I've run into a couple of issue with library loading which have their origin down inside the IMCC code:

1) External libraries are being loaded at parse time.

Inside of INS() in imcc/parser_util.c, Parrot_load_lib() is called at parse-time when loadlib is encountered. This is causing libraries to be loaded twice (once at parse-time and once at run-time), which is a problem in its own right, but it also just seems like generally the wrong behavior.

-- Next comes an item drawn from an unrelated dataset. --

Li2Sr3B26 (space group Cmmm) (compare: mixture) was studied in DFT-PBEsol, where its PBEsol band gap equals 0.15 eV.

In4Mo3Pd25 (space group Fm-3m) (compare: mixture) was studied in DFT-PBEsol, where its PBEsol band gap equals 0.00 eV.

Au3CuTa8 (space group Pmmm) (compare: mixture) was studied in DFT-PBEsol, where its PBEsol band gap equals 0.00 eV.

In the lab, HfN (Fm-3m) shows a band gap of 0 eV (a metal, no gap). Within DFT-PBEsol, δ-HfN (compare: structure) is found to have a PBEsol band gap of 0.00 eV.

Within DFT-PBEsol, AsCo2Sc (space group Fm-3m) (compare: mixture) is found to have a PBEsol band gap of 0.00 eV.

2) Code which tries to instantiate a dynamically-loaded PMC fails to parse.

Code such as this:

        loadlib P1, "foo"
        new P0, .Foo

fails to parse, because ".Foo" is being interpreted as a macro. For example:

% ./parrot dynclasses/dynfoo.pasm
error:imcc:unknown macro '.Foo'
in file 'dynclasses/dynfoo.pasm' line 7

The problem seems to be the following code, which interprets ".Blah" as a macro if "Blah" isn't an already-registered type:

imcc/imcc.l line 337:

<emit,INITIAL>{DOT}{LETTER}{LETTERDIGIT}* {
int type = pmc_type(interp, string_from_cstring(interp, yytext+1, 0));


        if (type > 0) {
            char *buf = malloc(16);
            sprintf(buf, "%d", type);
            valp->s = buf;
            return INTC;
        }
        if (!expand_macro(valp, interp, yytext+1))
            fataly(1, sourcefile, line, "unknown macro '%s'", yytext);
    }


I can't find any definitive docs on the macro syntax, so I don't know if this is pointing out a true ambiguity in the grammar (since dynamically-loaded PMC types won't be known at parse-time, before the library defining them is loaded), or if macro usages are always supposed to have argument-syntax, such as ".Blah()", which would mean that this is just a problem with the parser. There's no example in t/op/macro.t without parentheses, so I'm thinking it's the latter.